By Ellen McGirt
January 12, 2017

Many thanks to the amazing Jeremy Quittner for filling in for me this week! —E.M.

A new study by researchers from the University of Missouri and the University of Delaware shows that when women and people of color serve on high-profile corporate boards, they are paid less than their white, male counterparts, and are less likely to be given powerful leadership positions which can contribute to the company, enhance their reputations and increase their compensation.

Researchers Matthew Souther of from Mizzou’s Robert J. Trulaske, Sr. College of Business, along with co-authors Adam York, assistant professor of finance, and Laura Field, professor of finance at the University of Delaware, reviewed 1,800 companies and 70,000 board members and their compensation. Their findings are a combination punch:

  • Minority board members are more likely to be found at the bigger, more high-profile firms that have done a better job being inclusive.
  • These same board members are less likely to chair committees or serve on the types of “power” committees, like compensation, that can build their reputations and earn them higher pay.

Oh, and here’s the kicker: Minority board members tend to be more qualified than their white, male counterparts in terms of education, experience, and expertise.

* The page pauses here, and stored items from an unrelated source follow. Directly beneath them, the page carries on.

Simulation summary

1. ordered Cd0.2Zn0.8Te (space group P3m1, #156): HSE06+SOC undoped conductivity over relaxation time (a, 900 K) 0.00016 ×10¹⁸ per Ω m s
2. Sr2WN3 (space group P-1): r2SCAN+SOC (remark: The undoped crystal's own electrons and holes change the coefficient by 10 μV/K or more up to 10¹⁹ per cm³ at 900 K, and the second set's often at heavier doping and lower temperature too. Those values, of which some even have their sign reversed, hang on the gap, and on giving electrons and holes the same relaxation time. r2SCAN usually makes a gap too narrow. HSE06 gives these bands a gap of 1.71 eV) undoped conductivity over relaxation time (best conducting, 600 K) 0.00025 ×10¹⁸ per Ω m s, undoped conductivity over relaxation time (best conducting, 900 K) 0.017 ×10¹⁸ per Ω m s, undoped conductivity over relaxation time (second, 600 K) 0.00022 ×10¹⁸ per Ω m s, undoped conductivity over relaxation time (second, 900 K) 0.014 ×10¹⁸ per Ω m s, undoped conductivity over relaxation time (third, 600 K) 0.00017 ×10¹⁸ per Ω m s, undoped conductivity over relaxation time (third, 900 K) 0.012 ×10¹⁸ per Ω m s
3. Be2GeSiP4 (space group I-4): HSE06+SOC undoped conductivity over relaxation time (900 K) 0.00040 ×10¹⁸ per Ω m s
4. holmium bismuthide (space group Fm-3m, #225): HSE undoped conductivity over relaxation time (300 K) 120 ×10¹⁸ per Ω m s, undoped conductivity over relaxation time (600 K) 120 ×10¹⁸ per Ω m s, undoped conductivity over relaxation time (900 K) 120 ×10¹⁸ per Ω m s
5. Zr3Pd4Bi4 (space group I-42m, #121): HSE06+SOC undoped conductivity over relaxation time (300 K) 5.4e-05 ×10¹⁸ per Ω m s, undoped conductivity over relaxation time (600 K) 0.029 ×10¹⁸ per Ω m s, undoped conductivity over relaxation time (900 K) 0.32 ×10¹⁸ per Ω m s
6. Au2SnS3 (space group Cmc21, #36): r2SCAN+SOC undoped conductivity over relaxation time (900 K) 0.0020 ×10¹⁸ per Ω m s
7. CdZn3Se4 (space group P-43m): r2SCAN+SOC undoped conductivity over relaxation time (900 K) 0.00066 ×10¹⁸ per Ω m s
8. TbAuGe (space group P63mc, #186): r2SCAN+SOC (remark: The undoped crystal's own electrons and holes change the coefficient by 10 μV/K or more up to 10²⁰ per cm³ at 300 K, up to 10²⁰ at 600 K and up to 10²⁰ at 900 K, and the second set's often at heavier doping and lower temperature too. Those values, of which some even have their sign reversed, hang on the overlap, and on giving electrons and holes the same relaxation time. r2SCAN can close a real gap. In the DFT code and without spin-orbit coupling, HSE06 gives these bands no gap) undoped conductivity over relaxation time (a, 300 K) 35 ×10¹⁸ per Ω m s, undoped conductivity over relaxation time (a, 600 K) 40 ×10¹⁸ per Ω m s, undoped conductivity over relaxation time (a, 900 K) 47 ×10¹⁸ per Ω m s, undoped conductivity over relaxation time (c, 300 K) 12 ×10¹⁸ per Ω m s, undoped conductivity over relaxation time (c, 600 K) 16 ×10¹⁸ per Ω m s, undoped conductivity over relaxation time (c, 900 K) 22 ×10¹⁸ per Ω m s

amorphous InGaZnO4, O atom (of a hydroxyl; neighbours Zn at 2.08 Å (which has 4 O), Ga at 2.13 Å (5 O), In at 2.18 Å (5 O); H at 0.974 Å; 0.97 Å from the defect) at interstitial H (charge +1; as a hydroxyl; nearest metals Zn at 2.5 Å, Ga at 2.5 Å, In at 2.6 Å, In at 3.4 Å and In at 3.4 Å), broadening of 1 eV, energy axis shifted so the ZnO peak matches experiment by LAK with a full core hole on r²SCAN geometries (remark: such values missed their lab check; a learned potential made the glass) -> onset of the O K-edge absorption (where the cross-section reaches 0.25 Mb) 533.72 eV, centroid of the O K-edge absorption (over 528 to 548 eV) 539.25 eV, peak energy of the O K-edge absorption (1st of 2 peaks) 536.0 eV, peak energy of the O K-edge absorption (2nd of 2 peaks) 539.4 eV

Simulation summary

InAl4Sb5 in I-4m2, -0.8% isotropic strain within the (001) plane
functional: GGA-PBEsol
remark: without LO-TO splitting
highest Γ-point phonon frequency: 332 cm⁻¹

2H-TaSe2 in P63/mmc, +1.6% uniaxial strain along [1-100], other dimensions held
functional: DFT-LDA
density of states within about 0.2 eV of the Fermi energy: 0.849 states/eV per atom

RbBaP in F-43m
functional: GGA-PBEsol
remark: doubtful
mh* (harmonic average over directions): 1.122 m_0

H4SnNCl3 in R3
functional: GAM
computed Eg: 2.66 eV

CuCNSe in P63mc
functional: GGA-PBEsol
atomic volume: 19.2 Å³ per atom

BiSbO4 in P1
functional: BEEF-vdW
remark: doubtful
effective mass of electrons: 1.15 m_0

MnNbVO6 in P1
functional: r²SCAN
net spin moment: 0.56 μB per atom

HgZn3Se2Te2 in R3m
functional: SCAN+rVV10
computed Eg: 0.00 eV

Calculated properties

Calculations on SiTeSe (space group I212121) with r2SCAN+rVV10 yield an incompressibility of 24 GPa.
Calculations on HfNbCu (space group P4/nmm) with r2SCAN meta-GGA yield an incompressibility of 145 GPa.
Calculations on intermetallic MnAg2 (space group No. 129) with r2SCAN meta-GGA yield an incompressibility of 96 GPa.
With r2SCAN meta-GGA, we obtain for lanthanum lutetium scandium oxide (LaLuSc2O6) (space group No. 26) an incompressibility of 173 GPa.
Calculations on rhombohedral HgMnO3 with r2SCAN meta-GGA yield an incompressibility of 205 GPa.
With r2SCAN meta-GGA, we obtain for intermetallic Ti2ZnAl3 (space group No. 65) an incompressibility of 117 GPa.
Calculations on magnesium aluminum titanium oxide (MgAl2Ti3O10) (space group No. 2) with r2SCAN meta-GGA yield an incompressibility of 197 GPa.
Calculations on MgZr4N6 (space group C2/m) with r2SCAN meta-GGA yield an incompressibility of 185 GPa.
With DFT (PBEsol), we obtain for lutetium hafnium nitride (Lu3HfN4) (space group No. 221) an incompressibility of 213 GPa.
Calculations on NaCa2Lu2AsSe2S2 (space group No. 12) with r2SCAN+rVV10 yield an incompressibility of 62 GPa.
Calculations on cesium potassium tin antimonide (CsKSn2Sb2) (space group No. 156) with r2SCAN+rVV10 yield an incompressibility of 25 GPa.
Calculations on NdPdSn (space group P-62m) with r2SCAN meta-GGA yield an incompressibility of 95 GPa.
Calculations on ordered Ge0.25Si0.75O2 (space group No. 154) with r2SCAN meta-GGA yield an incompressibility of 42 GPa.
With r2SCAN meta-GGA, we obtain for iron vanadium silicide (Fe2VSi) (space group No. 225) an incompressibility of 209 GPa.
As measured, ZrCo (Pm-3m) has a bulk modulus of 140 GPa (polycrystal, 296 K, ultrasonic). Calculations on B2 ZrCo with r2SCAN meta-GGA yield an incompressibility of 133 GPa.
Calculations on TmZrPtAgSn2 (space group No. 160) with r2SCAN+rVV10 yield an incompressibility of 113 GPa.
Calculations on Ag2ZnSiO4 (space group No. 82) with r2SCAN meta-GGA yield an incompressibility of 118 GPa.
Calculations on aluminum molybdenum rhenium oxide (AlMoReO6) (space group No. 102) with r2SCAN meta-GGA yield an incompressibility of 274 GPa.
Calculations on TlGa3Al4I16 (space group P1) with r2SCAN meta-GGA yield an incompressibility of 6 GPa.
With DFT (PBEsol), we obtain for ScNb2MoC3H (space group No. 123) an incompressibility of 269 GPa.
In experiments on MnB4 (monoclinic, Peierls-distorted, P21/c), the bulk modulus is 254 GPa (synchrotron powder X-ray diffraction in diamond anvil cell). Calculations on manganese boride (MnB4) (space group No. 194) with r2SCAN meta-GGA yield an incompressibility of 270 GPa.
As measured, WSi2 (I4/mmm) has a bulk modulus of 222 GPa. With r2SCAN meta-GGA, we obtain for WSi2 (space group P6222) an incompressibility of 235 GPa.
Calculations on Ca8Cr3RhV4O24 (space group No. 2) with r2SCAN+U yield an incompressibility of 193 GPa.
With r2SCAN+rVV10, we obtain for magnesium niobium oxide (Mg3Nb6O11) (space group No. 164) an incompressibility of 201 GPa.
Simulation summary

According to PET-MAD-S 1.6 (machine-learned potential), Ti5In [Cmmm] has a frequency of the lowest Γ-point optical mode (negative values denote imaginary frequencies) of 138.6 cm⁻¹.
At the PBEsol level, Lu2Mn2O3Se2 [I4/mmm] (remark: not the ground state) shows a frequency of the lowest Γ-point optical mode (negative values denote imaginary frequencies) of 44.91 cm⁻¹.
At the PET-OMat-S (machine-learned potential) level, Y3Ga2Al2N7 [R3m] shows a frequency of the lowest Γ-point optical mode (negative values denote imaginary frequencies) of -163.5 cm⁻¹.
At the SevenNet-0 (machine-learned potential) level, Ti3PbO [Cmcm] (remark: doubtful: it relaxed to a cell whose proportions differ from the given one's by over 8%) shows a frequency of the lowest Γ-point optical mode (negative values denote imaginary frequencies) of 46.59 cm⁻¹.
At the PET-OMat-S (machine-learned potential) level, Rh5Pt [P-62m] shows a frequency of the lowest Γ-point optical mode (negative values denote imaginary frequencies) of 114.1 cm⁻¹.
At the vdW-DF-cx level, Ir2Si [Fm-3m] shows a frequency of the lowest Γ-point optical mode (negative values denote imaginary frequencies) of 164.3 cm⁻¹.
According to HSE06, PtRh3Al4 [Im-3m] has a frequency of the lowest Γ-point optical mode (negative values denote imaginary frequencies) of 109.3 cm⁻¹.
At the MACE-MPA-0 (machine-learned potential) level, InCuFe2Te4 [I-42m] shows a frequency of the lowest Γ-point optical mode (negative values denote imaginary frequencies) of 58.13 cm⁻¹.
According to MACE-MPA-0 (machine-learned potential), Sn2Ge3C [P3m1] has a frequency of the lowest Γ-point optical mode (negative values denote imaginary frequencies) of 41.90 cm⁻¹.
At the PET-MAD-S 1.6 (machine-learned potential) level, ordered Rb1.5Na0.5AuBi [Pm] shows a frequency of the lowest Γ-point optical mode (negative values denote imaginary frequencies) of 33.19 cm⁻¹.
According to PBEsol, TiSnS4 [I-4] has a frequency of the lowest Γ-point optical mode (negative values denote imaginary frequencies) of 72.92 cm⁻¹.
According to PET-OMAD-S (machine-learned potential), MgHgCdSe3 [P3m1] has a frequency of the lowest Γ-point optical mode (negative values denote imaginary frequencies) of 16.39 cm⁻¹.
According to PET-OMAD-S (machine-learned potential), Ir2GaB2 [I4/mmm] has a frequency of the lowest Γ-point optical mode (negative values denote imaginary frequencies) of 121.8 cm⁻¹.
According to rVV10, C4H5N3Se5 [P-1] has a frequency of the lowest Γ-point optical mode (negative values denote imaginary frequencies) of 28.31 cm⁻¹.
According to PET-OMat-S (machine-learned potential), Mg3Cu3Bi4 [P-43m] has a frequency of the lowest Γ-point optical mode (negative values denote imaginary frequencies) of -41.63 cm⁻¹.
At the rVV10 level, carbon dioxide [R-3c] (at a pressure of 4 GPa) shows a frequency of the lowest Γ-point optical mode (negative values denote imaginary frequencies) of 57.63 cm⁻¹.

| Crystal | Case | Functional | Remark | Result |
|---|---|---|---|---|
| monoclinic HfO2(010) between W(110) electrodes | model's only Hf atom bonded to five O in the monoclinic HfO2(010) in a stack | PBEsol on r2SCAN geometries | atoms' shifts narrowly missed their lab check; one small model of the interface; the shift's zero is unsure by a few tenths of an eV; the frozen core made Hf's shifts 21% too large in test molecules | initial-state Hf 4f binding-energy shift (relative to the mean line 3 to 5.5 Å from the metal in the monoclinic HfO2(010)) -0.05 eV |
| TiN(111)–monoclinic HfO₂(001)–TiN(111) sandwich structure | model's only Hf atom bonded to six O and one Ti in the monoclinic HfO2(001) in a stack | PBEsol on r2SCAN geometries | atoms' shifts narrowly missed their lab check; one small model of the interface; the shift's zero is unsure by a few tenths of an eV; the frozen core made Hf's shifts 21% too large in test molecules | initial-state Hf 4f binding-energy shift (relative to the mean line 3 to 5.5 Å from the metal in the monoclinic HfO2(001)) -0.25 eV |
| monoclinic HfO2(001) between Ti3AlC(001) electrodes | model's only Hf atom bonded to five O in the monoclinic HfO2(001) in a stack | PBEsol on r2SCAN geometries | atoms' shifts narrowly missed their lab check; one small model of the interface; the stack's own moments are left out; the shift's zero is unsure by a few tenths of an eV; the frozen core made Hf's shifts 21% too large in test molecules | initial-state Hf 4f binding-energy shift (relative to the mean line 3 to 5.5 Å from the metal in the monoclinic HfO2(001)) -0.52 eV |
| orthorhombic-phase Hf₀.₅Zr₀.₅O₂ with TiN(111) top and bottom electrodes | model's only Hf atom bonded to five O and one Ti in the orthorhombic Hf0.5Zr0.5O2 in a stack | PBEsol on r2SCAN geometries | atoms' shifts narrowly missed their lab check; one small model of the interface; the stack's own moments are left out; the shift's zero is unsure by a few tenths of an eV; the frozen core made Hf's shifts 21% too large in test molecules | initial-state Hf 4f binding-energy shift (relative to the mean line 3 to 5.5 Å from the metal in the orthorhombic Hf0.5Zr0.5O2) -0.18 eV |
| monoclinic HfO2(010) between Mo(110) electrodes | model's only Hf atom bonded to four O and two Mo in the monoclinic HfO2(010) in a stack | PBEsol on r2SCAN geometries | atoms' shifts narrowly missed their lab check; one small model of the interface; the shift's zero is unsure by a few tenths of an eV; the frozen core made Hf's shifts 21% too large in test molecules | initial-state Hf 4f binding-energy shift (relative to the mean line 3 to 5.5 Å from the metal in the monoclinic HfO2(010)) -0.42 eV |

Simulation summary

Calculations on the (100) surface of HgCd2SeTe2 [I-4m2] (9.2 Å film) with revPBE+D3 yield a valence band maximum below the vacuum level of 5.16 eV. With PBE0@PBE, we obtain for a sheet of α-PbO [P4/nmm] (3 layers) a valence band maximum below the vacuum level of 5.24 eV. Calculations on the hafnium(IV) silicate(010) surface [Cmmm, #65] (t$_{film}$ = 9.7 Å) with DFT-LDA yield a valence band maximum below the vacuum level of 7.07 eV. With GGA-PBE, we obtain for the Nb$_{3}$N$_{5}$(001) surface [Cmcm, #63] (t$_{film}$ = 5.2 Å) a valence band maximum below the vacuum level of 5.38 eV. With GGA-PBE, we obtain for a 2D sheet of BiGaTa$_{2}$Se$_{8}$ [P2, #3] (2L) a valence band maximum below the vacuum level of 5.41 eV. Calculations on a 2D sheet of WMoTe$_{4}$ [Cm, #8] (2L) with DFT-LDA (remark: doubtful) yield a valence band maximum below the vacuum level of 5.11 eV. With BLYP+D3(BJ), we obtain for the LaSO(110) surface [Cmce, #64] (t$_{film}$ = 10.7 Å) a valence band maximum below the vacuum level of 3.19 eV. Calculations on the (11-20) surface of AlBN2 [P3m1] (4.3 Å film) with GGA-PBEsol yield a valence band maximum below the vacuum level of 4.98 eV. With PBE+D3(BJ), we obtain for a sheet of Sb2SeTe2 [R3m] (3 layers) (remark: doubtful) a valence band maximum below the vacuum level of 5.27 eV. With GGA-PBEsol, we obtain for a (0001) film of AlN (about 15 Å thick, with In for the outermost Al) a valence band maximum below the vacuum level of 2.63 eV. With RPBE, we obtain for the CdHgS$_{2}$(100) surface [Pmn2$_{1}$, #31] (t$_{film}$ = 6.2 Å) a valence band maximum below the vacuum level of 5.81 eV. With WC, we obtain for the (11-20) surface of Mg3ZnO4 [P3m1] (4.9 Å film) a valence band maximum below the vacuum level of 5.16 eV. With GGA-PBE, we obtain for the (010) surface of CdZn4S4Te [R3m] (8.0 Å film) a valence band maximum below the vacuum level of 5.55 eV. Calculations on the B$_{4}$N$_{3}$P(010) surface [Cm, #8] (t$_{film}$ = 4.1 Å) with HSE06@PBE yield a valence band maximum below the vacuum level of 6.81 eV. Calculations on a 2D sheet of platinum(IV) selenide with GGA-PBE yield a valence band maximum below the vacuum level of 5.75 eV. With MS2, we obtain for a sheet of Sn2GeZnO4 [Pm] (2 layers) (remark: doubtful) a valence band maximum below the vacuum level of 4.09 eV.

First-principles data

MACE-MPA-0 (machine-learned potential) predicts that orthorhombic ordered Mg₀.₅Hg₀.₂₅Zn₀.₂₅Te (space group Pmm2) ((100) biaxial strain, ε = -0.8%) has an average volume per atom of 33.8 Å³/atom.

PBEsol predicts that orthorhombic yttrium oxyfluoride (space group Pnma) has an elastic Debye temperature θD of 430.8 K.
First-principles data

We ran r2SCAN+rVV10 on Ca5Au2Cd in I4/mcm and found that its calculated band gap is 0.00 eV.

We ran r2SCAN+rVV10 on Tl2Ba3I8 in C2 and found that its crystal density is 5.45 g cm⁻³ and its cohesive energy is 3.41 eV per atom.

When SrPt in Cmcm is calculated with r2SCAN+rVV10, the average volume per atom is 25.9 A^3/atom.

When ReO3 in Cmcm is calculated with r²SCAN, the ρ(300 K) is 23.6 micro-ohm cm. When ReO3 (Pm-3m) is measured, the resistivity is 9.2 μΩ cm (295 K).

We ran r2SCAN+rVV10 on Ag2ZnCl6 in C2 and found that its E_form is -0.83 eV per atom.

When LiI·H2O in Pmm2 is calculated with vdW-DF3-opt2, the magnetic moment per atom is 0.00 μB/atom.

When Sr2La2Sb3 in I213 is calculated with r²SCAN, the ferromagnetic stabilization energy relative to the lowest competing magnetic order is 16 meV per magnetic atom.

When alpha-W2C in P-3m1 is calculated with r²SCAN, the average volume per atom is 12.5 A^3/atom.

We ran r2SCAN+rVV10, for one domain at 0 K on Zn3PI3 in Pm and found that its magnitude of the longitudinal piezoelectric coefficient d33 along c is 6.6 pC/N.

When Re2BeAlSi2 in P4mm is calculated with time-dependent LDA, the energy of the dominant peak in the electron energy-loss spectrum from time-dependent DFT is 22.0 eV.

We ran r²SCAN on Zn7Au2S8 in F-43m and found that its calculated band gap is 0.43 eV.

When ScRh2Tl in Fm-3m is calculated with r²SCAN, the magnetic moment per atom is 0.00 μB/atom.

When Rb2Ba2Pt in R-3m is calculated with r2SCAN+rVV10, the average volume per atom is 59.3 A^3/atom.

When Ca3Pd4Ge4 in I-43m is calculated with r²SCAN, the average volume per atom is 20.7 A^3/atom.

We ran r2SCAN+rVV10 on Sr3Hg6Cd5Te2 in R-3m and found that its E_form is -0.61 eV per atom.

When monoclinic AlNbO4 is calculated with GGA-PBEsol, the E_form is -2.90 eV per atom.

Calculated properties

compound; space group; system; method; free path beyond which half of the heat is carried at 300 K by the Boltzmann equation in a learned potential [nm]
K4CdP2; R-3m; temperature: 300; Boltzmann equation in PET-MAD (on a structure that the potential relaxed and DFT didn't); 15.7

The difference in compensation is, on average, in the 3 to 9 percent range, which doesn’t sound like much, until you think about it. “The pay gap is not huge, so we think this might be some type of subconscious effect,” said Yore in a statement published by the University of Missouri. “Yet, it is something that could impact a board because they could be missing a significant perspective by not having a minority or female on the board serving in a leadership role. We also found that the pay gap was larger for those who had served longer, which also is concerning as boards always want to attract and retain the best people.”

This “subconscious effect” is bound to be familiar to any “minority” who works in a big company or has earned a seat at any table of influence. Sure, corporations are spending millions of dollars trying to train these subconscious effects away, and I have to believe it will help in the long run. But findings like these show that being just a few degrees away from real power can still be a world away.